Fabio Capello would not see the joke. He understands that the perks of football destroy the players. Last week he was being talked of as if he'd converted the England football team to Opus Dei after he said to leave their wives and girlfriends at home. Some commentators have been puzzled that someone from Milan should behave like a German, overlooking the contempt that the industrious north of Italy has for the lazy south.

In fact, Capello has solved a simple equation. In order to succeed, you need to focus. It's the quality to which the investor Warren Buffett, a man who makes even more money than Premier League footballers, attributes his entire fortune.
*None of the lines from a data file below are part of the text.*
DFT results

According to PBE+U, monoclinic sodium manganese(III) oxide in P2/c, No. 13 (-2.4% biaxial strain parallel to (010)) has a largest spin moment on one atom of 3.753 μB. In the lab, unstrained NaMnO2 (C2/m) shows an ordered moment of 2.92 μB (for Mn, neutron powder diffraction).
At the PW91+U level, manganotapiolite (manganese(II) tantalate) shows a largest spin moment on one atom of 4.470 μB.
According to DFT-PBE, cubic ScNiSb in F-43m, No. 216 (lattice parameters set to LuNiSb values) has a largest spin moment on one atom of 0.000 μB.
At the DFT-PBE level, monoclinic Cd4Mn2Se3Te3 in Pm, No. 6 (-1.2% biaxial strain parallel to (001)) shows a largest spin moment on one atom of 4.306 μB, an energy relative to the unstrained cell of 2.091 meV/atom and a mean in-plane stress, positive in tension of -0.886 GPa.
According to DFT (r2SCAN), Pb2Mn2Si2O9 in C2221 has a largest spin moment on one atom of 3.740 μB.
At the DFT-PBE level, an ultrathin sheet of BiVBr6 (uniaxially strained by +3% along a shortest lattice vector) shows a largest spin moment on one atom of 1.926 μB, an energy relative to the unstrained cell of 1.861 meV/atom and a uniaxial stress, positive in tension of 0.393 N/m.
According to PBE+D3(BJ), trigonal Mo3ReS6Se2 in P3m1, No. 156 has a largest spin moment on one atom of 0.302 μB.
At the DFT-PBE level, tetragonal Hf2Fe2In in P4/mbm, No. 127 shows a largest spin moment on one atom of 1.720 μB.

Calculated properties

SnGe5Si8 in R3m, #160, neutral Ge on the Si site (site 1 of 8), cell size N_atoms = 42
functional: DFT-HSE06
density of states within about 0.4 eV of the Fermi level: 0.049 states/eV per atom

Mg3TiRh4 in P4/mmm, neutral Rh vacancy, 32-atom cell
functional: HISS
density of states within about 0.4 eV of the Fermi level: 0.280 states/eV per atom

CrCoB in Fmmm, #69
functional: DFT-r2SCAN
density of states within about 0.4 eV of the Fermi level: 0.704 states/eV per atom
spin polarisation near the Fermi level: -22.24 %
largest spin moment on one atom: 1.381 μB

La8P3NTe4 in R-3m, neutral La interstitial, 32-atom cell
functional: DFT-HSE06
density of states within about 0.4 eV of the Fermi level: 0.314 states/eV per atom

Ti3Co in Cmcm, #63
functional: GAM
density of states within about 0.4 eV of the Fermi level: 1.391 states/eV per atom

La2Zn7Ga in P-4m2, neutral Zn vacancy (site 5 of 5), 30-atom cell
functional: DFT (LDA)
density of states within about 0.4 eV of the Fermi level: 0.591 states/eV per atom

Zr2BTe in P6_3/mmc, #194, Te-site Br, x_Br = 12.5%
functional: r2SCAN+SOC
density of states within about 0.4 eV of the Fermi level: 0.409 states/eV per atom

Ru4Co7Ni in P3m1, #156
functional: N12
density of states within about 0.4 eV of the Fermi level: 1.280 states/eV per atom
spin polarisation near the Fermi level: -21.95 %
largest spin moment on one atom: 1.641 μB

First-principles data

Formula  Case  Theory  Remark  Lowest single-jump barrier, M–H → M′–H, charge -1 [eV]
H at an interstitial site in low-density amorphous InGaZnO4, ρ = 5.24 g cm⁻³  mean over 4 sampled sites with 2 In nearby  hybrid DFT (HSE06)  a learned potential made the glass; not checked against measurements; in r2SCAN it would probably ionise first at some sites  0.77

Simulation summary

Pt6GaGe [I-42m] | DFT-r2SCAN | formation energy from the elements: -0.40 eV per atom
Ra3Al2Ge2 [Immm] | DFT-r2SCAN | formation energy from the elements: -0.45 eV per atom
Cr2Ni6Pt [C2/m] | DFT-r2SCAN | formation energy from the elements: -0.03 eV per atom
TaNiSe5 [Cmcm] | r2SCAN+rVV10 | formation energy from the elements: -0.58 eV per atom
Computed values

We ran PBEsol ΔSCF on r2SCAN+rVV10 geometries on a surface Al atom (bonded to 2 F and 2 O; 1.0 Å below the surface's top heavy atom) of amorphous Al2O3 with 7.2 F per nm² (remark: its lab check passed, but had no case like this; one small patch, and a learned potential made the glass; the surface is metastable, as it has a lower form) and found that its ΔEB(Al 2p3/2) relative to the substrate line is 0.01 eV.

We ran PBEsol ΔSCF on r2SCAN+rVV10 geometries on an Al atom (in C4H10AlO; bonded to O and C, and to 2 N of the surface) of the adsorbed product of the step N-H* + AlMe2(OiPr) → N-AlMe(OiPr)* + CH4 on AlN(10-10) with one NH2 on each surface Al atom and one H on each surface N atom (1.08 nm⁻² coverage) (remark: its lab check passed, but had no case like this; the product may have lower forms) and found that its ΔEB(Al 2p3/2) relative to the substrate line is 0.17 eV.

We ran RPBE ΔSCF on r2SCAN+rVV10 geometries on a surface Al atom (bonded to 6 Ru and 3 Al, and to 2 C and Cr of the adsorbate; 0.1 Å below the adsorbate-free surface's top heavy atom; one of 2 alike) beside intact adsorbed Cr(CO)6 on bare, unpassivated (110) RuAl (1.00 nm⁻² coverage) (remark: its lab check passed, but had no case like this; at best metastable, as a reacted form is lower) and found that its ΔEB(Al 2p3/2) relative to the substrate line is 0.69 eV.

We ran PBEsol ΔSCF on r2SCAN+rVV10 geometries on a surface Al atom (bonded to 6 Ni and 4 Al, and to O of the adsorbate; 0.1 Å above the adsorbate-free surface's top heavy atom; one of 2 alike) beside intact adsorbed HCOOH on bare, unpassivated (110) NiAl (1.08 nm⁻² coverage) (remark: its lab check passed, but had no case like this) and found that its ΔEB(Al 2p3/2) relative to the substrate line is 0.23 eV.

HfSi (F-43m) / WC (remark: doubtful: it includes the strain energy of another functional's geometry) / energy relative to the Pnma phase: 1459 meV/atom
Calculated properties

Ca3Cu8Ga3 (P-1) | HSE06 | N(E) within ~0.4 eV of E_F 0.331 states/eV per atom
InAl2As3 (Cc) | r2SCAN+D4 (remark: doubtful) | m_e* 0.11 m_0
SrIrCoO6 (P312) | PET-OMat-S (machine-learned potential) | cell volume per atom 13 Å³ per atom
CaLaAuCu (F-43m), neutral vacancy on the Au sublattice, 32-atom supercell | PBEsol | N(E) within ~0.4 eV of E_F 0.694 states/eV per atom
First-principles data

compound; case; functional; remark; nearest-neighbor Co-Ta distance from the antisite atom [Å]; nearest-neighbour Co-Co distance of the antisite atom [Å]; nearest-neighbor Co-Si distance from the antisite atom [Å]; net Bader charge of the antisite Co [e]; Hirshfeld magnetic moment of the Co antisite [Bohr magnetons]; site volume of the Co antisite atom by Voronoi analysis [Å^3]
Co substituting for Si at the coincidence interface of B20 CoSi(001) with Ta-terminated WC-type TaN(0001); most stable site, one antisite atom per 1.54 nm², matched at 8:21 surface cells, rotated by 0°, TaN strained by -0.5% and -1.5%; r²SCAN; "an idealized interface, with no sites tried inside the TaN; the host has moments that may be an artifact; the interface was relaxed in a higher electronic state"; 2.36; 2.39; 2.40; -0.32; 1.36; 11.9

Q: What does r2SCAN+rVV10 give for ordered Sn<sub>0.5</sub>Si<sub>1.5</sub>O<sub>3</sub> (No. 146) (on the lattice of SnGe3O6)?
A: The effective mass of electrons is 1.56 m_e.

Task: estimate the DFT-r2SCAN result for Rb<sub>3</sub>KCu<sub>2</sub>Sb<sub>2</sub> (No. 6).
Answer: effective mass of electrons 0.46 m_e

Q: What does PBEsol+D3(BJ) give for InPS (No. 12)?
A: The effective mass of electrons is 0.23 m_e.

Task: estimate the DFT-HSE06 result for Na<sub>2</sub>SiAsP (No. 46).
Answer: effective mass of electrons 0.60 m_e

Task: estimate the GLLB-SC result for SnSeO (No. 144).
Answer: effective mass of electrons 0.32 m_e

Q: What does HISS+SOC give for C<sub>10</sub>H<sub>8</sub>I<sub>2</sub>N<sub>2</sub>Pt (No. 15) (remark: doubtful)?
A: The effective mass of electrons is 2.59 m_e.

Q: What does DFT-r2SCAN give for rhombohedral KNbO3 (R3m) (-3% biaxial strain in the (11-20) plane)?
A: The effective mass of electrons is 0.48 m_e.

Q: What does DFT-PBEsol give for Na3CaYTe4 (P-43m)?
A: The effective mass of electrons is 0.88 m_e.

Task: estimate the r2SCAN+D3(BJ) result for CI<sub>3</sub>F (No. 62) (at 6 GPa) (remark: doubtful).
Answer: effective mass of electrons 1.12 m_e

Q: What does DFT-r2SCAN give for trilead tetraoxide (No. 55) (at 9 GPa)?
A: The effective mass of electrons is 0.52 m_e.

Q: What does DFT-r2SCAN give for BeCaO<sub>2</sub> (No. 122)?
A: The effective mass of electrons is 3.06 m_e.

Task: estimate the mTASK result for CdCr2GeO6 (R3).
Answer: effective mass of electrons 1.15 m_e

Q: What does r2SCAN+D3(BJ) give for C<sub>11</sub>H<sub>24</sub>Cl<sub>6</sub>Al<sub>2</sub>Te<sub>2</sub> (No. 2) (remark: doubtful)?
A: The effective mass of electrons is 4.43 m_e.

Task: estimate the rVV10 result for beta-acetonitrile (ethanenitrile) (No. 36) (at 1 GPa).
Answer: effective mass of electrons 1.10 m_e

Task: estimate the WC result for Na<sub>2</sub>PtS<sub>2</sub> (No. 71) (remark: doubtful).
Answer: effective mass of electrons 0.40 m_e

Task: estimate the DFT-PBEsol result for K<sub>2</sub>HgSnS<sub>4</sub> (No. 5).
Answer: effective mass of electrons 0.33 m_e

I've been reading Buffett's best-selling biography, The Snowball. He is not a man who could be accused of living life to the full. In his early professional years he sat up in his pyjamas, reading financial reports and drinking Coke. At the height of his powers and fortune, he would eat a hamburger, call out for a Coke and look at more financial screens. He was hurt and puzzled when his wife finally moved out. After she died, he declared that the purpose of life was to be loved, but the accumulation of money appears to have remained his driving passion.

His championing of thrift was partly thinking that spending money was a distraction from making it. If you see a businessman behaving lavishly, the chances are that something is amiss. Bernard Madoff knew that the way to convince clients of his wealth-making abilities was to live quietly.

If stock investors, whose sole purpose is making money, can't be bothered to spend it, there is less excuse for footballers to do so. We look back on the arrival of the wives and girlfriends in Baden Baden in 2006 as the last days of Rome. Shops shipped in £200,000 worth of luxury goods and could barely wrap it fast enough. The women were dressed to undress. What were poor befuddled footballers supposed to do on the pitch, after being licked to the bone by WAGs still wearing the price tags on luxury lingerie?

Recently, the England captain John Terry took issue with the papers for inaccurately reporting a six-figure team bar bill at a fancy Chelsea club. The sum had not seemed large by footballer standards, but Terry saw the way the wind had blown. High-spending entertaining was not merely vulgar: it was also unserious.

For some time, football has been out of line with the ferocious discipline of other sports. Look at the joylessness of tennis, where we have long since ceased to expect charm from Andy Murray. How charming would you feel after undergoing the kind of psychological training that even Dick Cheney would find too dark?

It may not be true that behind every fortune lies a crime, but it is has to be right that extraordinary success is not founded on a rounded approach to life. Greatness is the fruit of obsession. Footballers have wanted the rewards of success, but the reward is success. It is beyond Darwin, who called only for the survival of the fittest. This is the fittest of the survivors. What Capello was trying to say, when he told his players to take the iPods out of their ears, was heed the wisdom of Buffett: "Intensity is the price of excellence."